With Amplitude’s Amazon S3 Import, you can import event, group properties, or user properties into your Amplitude projects from an AWS S3 bucket. Use Amazon S3 Import to backfill large amounts of existing data, connect existing data pipelines to Amplitude, and ingest large volumes of data where you need high throughput and latency is less sensitive.

Feature availability

This feature is available in all accounts, including accounts with free plans.

Other Amplitude + Amazon S3 Integrations

This integration imports Amazon S3 data into Amplitude. Amplitude offers two other integrations with Amazon S3:

During setup, you configure conversion rules to control how events are instrumented. After Amazon S3 Import is set up and enabled, Amplitude's ingestion service continuously discovers data files in S3 buckets and then converts and ingest events.

Amazon S3 Import setup is broken into four main phases:

  1. Examine your existing dataset.
  2. Add a new Amazon S3 Import source in Amplitude.
  3. Set up converter configuration.
  4. Test.

Getting started

Prerequisites

Before you start, make sure you’ve taken care of some prerequisites.

  • Make sure you have admin permissions for your Amplitude org.
  • Make sure that a project exists to receive the data. If not, create a new project.
  • Make sure your S3 bucket has data files ready to be ingested. They must conform to the mappings that you outline in your converter file.

Before you can ingest data, review your dataset and consider best practices. Make sure your dataset contains the data you want to ingest, and any required fields.

File requirements

The files you want to send to Amplitude must follow some basic requirements.

  • Files contain events, with one event per line.
  • Files are uploaded approximately in the events’ chronological order.
  • Filenames are unique.
  • The file hasn’t been ingested by the S3 import already. After a file has been ingested, an S3 import source won’t process the same file again, even if it’s updated.
  • Files are compressed or uncompressed JSON, CSV, or parquet files.

Limits

For each Amplitude project, AWS S3 import can ingest:

  • Up to 50 files per second.
  • Up to 30k events per second.

Set up Amazon S3 Import in Amplitude

When your dataset is ready to be ingested, you can set up Amazon S3 Import in Amplitude.

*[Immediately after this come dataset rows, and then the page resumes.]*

Computed values

* YMn2PN (Cmcm), (100) surface, 7.1 Å film: DFT-PBEsol calculated band gap 0.00 eV
* Al1 Nb2 V3 (R-3m): DFT-PBEsol calculated band gap 0.00 eV
* Se2 Ta1 Te2 (Pma2): hybrid DFT (HSE06) calculated band gap 0.00 eV
* Sc2In3GaN6 (C2/m), (100) surface, 4.8 Å film: DFT-PBEsol calculated band gap 0.00 eV
* iron indium sulfide (FeIn2S4) (I-42m), (101) face, slab thickness = 9.9 Å: DFT-PBEsol calculated band gap 0.00 eV; vs measured: bulk FeIn2S4 (alloy, Fd-3m): band gap = 1.46 eV (20 K, optical transmission)
* Cr5Ir (P4/mmm): DFT-PBEsol calculated band gap 0.00 eV
* Cu1 Pt2 Sc4 Zn1 (C2/m): DFT (r2SCAN) calculated band gap 0.00 eV
* In1 Rh2 Ta2, (001)-cut slab, about 8 Å thick, orientation given in the ordered crystal's axes, with niobium in place of the outermost tantalum: DFT (LDA) calculated band gap 0.00 eV
* Ga1 Ni4 Ta1 (C2/m): r2SCAN+rVV10 calculated band gap 0.00 eV
* Al3 Dy1, (111)-cut slab, ≈7 Å thick, Dy → Sc substitution at the outermost Dy sites: r2SCAN+SOC calculated band gap 0.00 eV
* O6 Sn1 Sr1 Te1 (P312): DFT (r2SCAN) calculated band gap 3.48 eV
* Al2 Cu1 Pt2 Ru3 (P4/mmm): DFT-PBEsol calculated band gap 0.00 eV
* Au1 Cu2 La4 Ru1 (Pmm2): DFT-PBEsol calculated band gap 0.00 eV
* LiNbO3-type magnesium titanate (11-20) surface, slab thickness = 7.6 Å: HISS calculated band gap 5.56 eV; vs measured: bulk MgTiO3 (R-3): band gap = 3.7 eV (298 K)
* Pb1 Si4 (Imm2): DFT (r2SCAN) calculated band gap 0.00 eV
* Ta4Mo3 (R-3m), (0001) surface, 19.6 Å film: optB88-vdW calculated band gap 0.00 eV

Computed values

At the mBEEF level, Bi substituting for Sn (next to 2 S and 4 Te) in TiSn3S4Te4 in C2 (1 in 6) shows a N(E) within ~0.4 eV of EF of 0.312 states/eV per atom.
According to HSE06 hybrid DFT, monoclinic GeLi2RaSe3Te in Cm has an energy of mixing ΔE_mix (reference states: Li2RaGeSe4 and Li2RaGeTe4, both in space group I-42m) of 10.43 meV/atom.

First-principles data

With HSE06 hybrid DFT, we obtain for tetragonal diplatinum silicide (I4/mmm) (+1% [110] uniaxial strain) a volume of 15.4 Å³ per atom. As measured, unstrained Pt2Si (I4/mmm) has a volume of 15.49 Å³/atom (diffraction). With HSE06 hybrid DFT, we obtain for tetragonal LiAuZn2Ge (I4mm) a volume of 17.7 Å³ per atom.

Calculated properties

Crystal	Space group	System	Method	Calculated highest occupied to lowest unoccupied eigenvalue gap [eV]
Cu2CdSnTe4	I-42m	Se substituting for Cd, 1 in 4	optB88-vdW	0.030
Calculated properties

AlPtSr2O6 [R-3m] was studied in DFT-r2SCAN, where its d ln μ/d ln V of the magnetic moment μ equals 0.25 and its bulk modulus under hydrostatic loading equals 135 GPa. PtNi3 [P4/mmm] was studied in DFT-r2SCAN, where its d ln μ/d ln V of the magnetic moment μ equals 1.08 and its bulk modulus under hydrostatic loading equals 221 GPa. TiInNiS3 [P2_1/m] was studied in DFT-r2SCAN, where its d ln μ/d ln V of the magnetic moment μ equals 10.8 and its bulk modulus under hydrostatic loading equals 30.8 GPa. Within r²SCAN+U, V2AlO4 [I4_1/amd] is found to have a d ln μ/d ln V of the magnetic moment μ of 0.28 and a bulk modulus under hydrostatic loading of 215 GPa. Within DFT-r2SCAN, Ga2In5Sc4 [P2/m] is found to have a d ln μ/d ln V of the magnetic moment μ of -3.87 and a bulk modulus under hydrostatic loading of 72.4 GPa. Bi3Ca2Sr3 [P6_3/mcm] was studied in r²SCAN+rVV10, where its d ln μ/d ln V of the magnetic moment μ equals -0.15 and its bulk modulus under hydrostatic loading equals 32.5 GPa. Within DFT-r2SCAN, ZnMnLa2N [P4/mmm] is found to have a d ln μ/d ln V of the magnetic moment μ of 0.51 and a bulk modulus under hydrostatic loading of 78.8 GPa. WCo3 [Pm-3m] was studied in DFT-r2SCAN, where its d ln μ/d ln V of the magnetic moment μ equals 1.88 and its bulk modulus under hydrostatic loading equals 295 GPa.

Give Amplitude access to your S3 bucket

Follow these steps to give Amplitude read access to your AWS S3 bucket.

  1. Create a new IAM role, for example: AmplitudeReadRole.
  2. Go to Trust Relationships for the role and add Amplitude’s account to the trust relationship policy, using the following example. Update {{}} in highlighted text.

    • {{amplitude_account}}: 358203115967 for Amplitude US data center. 202493300829 for Amplitude EU data center.
    • {{external_id}}: unique identifiers used when assuming roles. Example can be vzup2dfp-5gj9-8gxh-5294-sd9wsncks7dc.
    {
      "Version": "2012-10-17",
      "Statement": [
        {
          "Effect": "Allow",
          "Principal": {
            "AWS": "arn:aws:iam::{{amplitude_account}}:root"
          },
          "Action": "sts:AssumeRole",
          "Condition": {
            "StringEquals": {
              "sts:ExternalId": "{{external_id}}"
            }
          }
        }
      ]
    }
    
  3. Create a new IAM policy, for example, AmplitudeS3ReadOnlyAccess. Use the entire example code below, but be sure to update {{}} in highlighted text.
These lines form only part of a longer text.